Immediately, the official talk was of the unity of the victims, no matter their borough or ethnicity. On the streets of Washington Heights, though, there is considerable doubt about how public sympathy and practical support will be apportioned. There's also deep skepticism about the rush to declare the crash an accident.

In the 181st Street subway station, the front door of Alexandra's Fashions is covered with family snapshots of a smiling young woman. Below them spreads an improvised shrine of candles and roses. The store's manager, Nieves Mason, 36 and the mother of one son, had been on flight 587.

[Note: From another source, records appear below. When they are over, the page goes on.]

Learned estimates of DFT results for known or invented materials (not simulated directly):

Task: estimate the ML-r²SCAN+rVV10 result for amorphous 92GeO2·8SrO (remark: a learned potential made the glass).
Answer: per-atom formation energy -1.82 eV per atom

Task: estimate the ML-r²SCAN+rVV10 result for amorphous 48.5SiO2·23.5P2O5·22.7K2O·5.3Na2O (remark: a learned potential made the glass).
Answer: per-atom formation energy -2.61 eV per atom

Q: What does ML-r²SCAN+rVV10 give for amorphous 61.2GeO2·25In2O3·13.7SnO2 (remark: a learned potential made the glass)?
A: The per-atom formation energy is -1.76 eV per atom.

Task: estimate the ML-r²SCAN+rVV10 result for amorphous Si69N17H14 (ρ = 2.355 g/cm³) (remark: a learned potential made the glass).
Answer: per-atom formation energy -0.10 eV per atom

Q: What does ML-r²SCAN+rVV10 give for amorphous 75.4WO3·9.3Al2O3·15.3ZrO2 (remark: a learned potential made the glass)?
A: The per-atom formation energy is -2.51 eV per atom.

Q: What does ML-r²SCAN+rVV10 give for amorphous Ta58Sn15Se27 (remark: a learned potential made the glass)?
A: The per-atom formation energy is -0.23 eV per atom.

Q: What does ML-r²SCAN+rVV10 give for amorphous Ge24Te45Se31 (remark: a learned potential made the glass)?
A: The per-atom formation energy is -0.04 eV per atom.

Q: What does ML-r²SCAN+rVV10 give for amorphous 51.9HfO2·25.2Ta2O5·23Ga2O3 (remark: a learned potential made the glass)?
A: The per-atom formation energy is -3.00 eV per atom.

Q: What does ML-r²SCAN+rVV10 give for amorphous Ge6Te76Se18 (remark: a learned potential made the glass)?
A: The per-atom formation energy is 0.08 eV per atom.

Task: estimate the ML-r²SCAN+rVV10 result for amorphous 62.3HfO2·28.4BaO·9.3Al2O3 (remark: a learned potential made the glass).
Answer: per-atom formation energy -3.56 eV per atom

Task: estimate the ML-r²SCAN+rVV10 result for amorphous 83.2Nb2O5·13.1WO3·3.7Sc2O3 (remark: a learned potential made the glass).
Answer: per-atom formation energy -2.81 eV per atom

Task: estimate the ML-r²SCAN+rVV10 result for amorphous Ga41Ta19Ge17S23 (remark: a learned potential made the glass).
Answer: per-atom formation energy -0.27 eV per atom

Task: estimate the ML-r²SCAN result for amorphous Ti66Fe31Al3 (remark: a learned potential made the glass).
Answer: per-atom formation energy 0.02 eV per atom

Task: estimate the ML-r²SCAN+rVV10 result for amorphous Zr60La21Si19 oxide (remark: a learned potential made the glass).
Answer: per-atom formation energy -3.58 eV per atom

Task: estimate the ML-r²SCAN+rVV10 result for amorphous 57.7PbO·28.2Bi2O3·14.1TiO2 (remark: a learned potential made the glass).
Answer: per-atom formation energy -1.54 eV per atom

Q: What does ML-r²SCAN give for amorphous Co58Si6B36 (remark: a learned potential made the glass)?
A: The per-atom formation energy is -0.07 eV per atom.

Task: estimate the ML-r²SCAN+rVV10 result for amorphous Si35B43N22 (ρ = 2.459 g/cm³) (remark: a learned potential made the glass).
Answer: per-atom formation energy -0.18 eV per atom

Task: estimate the ML-r²SCAN+rVV10 result for amorphous Si0.41Al0.35Y0.24O0.943N0.508 (remark: a learned potential made the glass).
Answer: per-atom formation energy -2.57 eV per atom

Q: What does ML-r²SCAN+rVV10 give for amorphous 38.9Al2O3·35.1TiO2·13.7B2O3·12.2SiO2 (remark: a learned potential made the glass)?
A: The per-atom formation energy is -3.08 eV per atom.

Q: What does ML-r²SCAN give for amorphous Fe44Si16B28P12 (remark: a learned potential made the glass)?
A: The per-atom formation energy is 0.00 eV per atom.

Q: What does ML-r²SCAN+rVV10 give for amorphous Si79Sr21 oxynitride with 17% N (remark: a learned potential made the glass)?
A: The per-atom formation energy is -2.70 eV per atom.

Q: What does ML-r²SCAN+rVV10 give for amorphous In23Ge26Te47S4 (remark: a learned potential made the glass)?
A: The per-atom formation energy is -0.14 eV per atom.

Task: estimate the ML-r²SCAN+rVV10 result for amorphous 51.5In2O3·30.3ZnO·18.2WO3 (remark: a learned potential made the glass).
Answer: per-atom formation energy -1.83 eV per atom

Task: estimate the ML-r²SCAN+rVV10 result for amorphous Pb21P19Ga29Te31 (remark: a learned potential made the glass).
Answer: per-atom formation energy -0.23 eV per atom

Task: estimate the ML-r²SCAN+rVV10 result for amorphous B22C75N3 (ρ = 2.849 g/cm³) (remark: a learned potential made the glass).
Answer: per-atom formation energy 0.49 eV per atom

Q: What does ML-r²SCAN+rVV10 give for amorphous 69.8HfO2·18.3Al2O3·11.8ZnO (remark: a learned potential made the glass)?
A: The per-atom formation energy is -3.43 eV per atom.

Task: estimate the ML-r²SCAN+rVV10 result for amorphous 37.4La2O3·25.2Al2O3·37.4HfO2 (remark: a learned potential made the glass).
Answer: per-atom formation energy -3.61 eV per atom

Task: estimate the ML-r²SCAN+rVV10 result for amorphous Sc0.4Nb0.34Hf0.26O1.222N0.499 (remark: a learned potential made the glass).
Answer: per-atom formation energy -2.91 eV per atom

Q: What does ML-r²SCAN+rVV10 give for amorphous 61SnO2·24ZnO·15ZrO2 (remark: a learned potential made the glass)?
A: The per-atom formation energy is -2.02 eV per atom.

Task: estimate the ML-r²SCAN result for amorphous Fe89B11 (remark: a learned potential made the glass).
Answer: per-atom formation energy 0.08 eV per atom

Q: What does ML-r²SCAN+rVV10 give for amorphous Si24As18Te5S53 (remark: a learned potential made the glass)?
A: The per-atom formation energy is -0.41 eV per atom.

Q: What does ML-r²SCAN+rVV10 give for amorphous Hf0.61Si0.2Al0.19O0.762N0.762 (remark: a learned potential made the glass)?
A: The per-atom formation energy is -2.46 eV per atom.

Upstairs, at the corner of 181st and St. Nicholas Avenue, Governor George Pataki suddenly appears and takes a few questions. He'd largely ceded the spotlight to Mayor Giuliani in the aftermath of the World Trade Center attack, but with a gubernatorial election less than a year away, he's been much more aggressively high-profile since last Monday's crash. Pataki's eagerness to appear in charge draws some heat: His press-conference statement, hours after the disaster, that flight 587's pilot intentionally dumped fuel blindsides other officials -- and proves to be flat wrong.

The next night, Pataki comes uptown at the suggestion of the state assemblyman for Washington Heights, Adriano Espaillat, a Democrat who's picked up on the neighborhood's disquiet. The governor can count as well as any politician. Two weeks ago, Washington Heights gave the Republican mayor-elect, Mike Bloomberg, a surprising 42 percent of its votes.

Calculation aside, there's something undeniably stirring about Pataki ambling around for 45 minutes, towering over stunned pedestrians. He darts away from his bodyguards to chat with homeboys in their Rocawear; he grabs the hand of a startled Pakistani newsstand worker, a woman in full Muslim headdress. Then he pops into a 24-hour laundromat, where two women are folding pants. The governor points at the clothes and says, stiffly, "Todos limpios, sí?" The women nod and smile, baffled and charmed.

Pataki and company settle in for dinner at Caridad; across the street is Rivas Travel, which sold twenty tickets for the fateful flight. "We're going to try to do what we did for World Trade Center families," Pataki says. "They'll need hugs and prayers, but we know there will also be economic difficulties." What about state money to help the victims' families? "Well, that's hard to say," Pataki says, turning to his plaintains.

Rafael Ulloa, 41, and his wife, Nurys, have one daughter in college and a second in high school; in early September, Ulloa began expanding his photo store at 181st and Broadway. Business has shriveled since September 11, and Ulloa is appealing to his landlord for a break on the rent. "Nobody's happy," Ulloa says. "Nobody's going to be spending money. It's great that the governor came to show that he feels sorry. But we'll have to wait and see if there's more to it than just handshakes."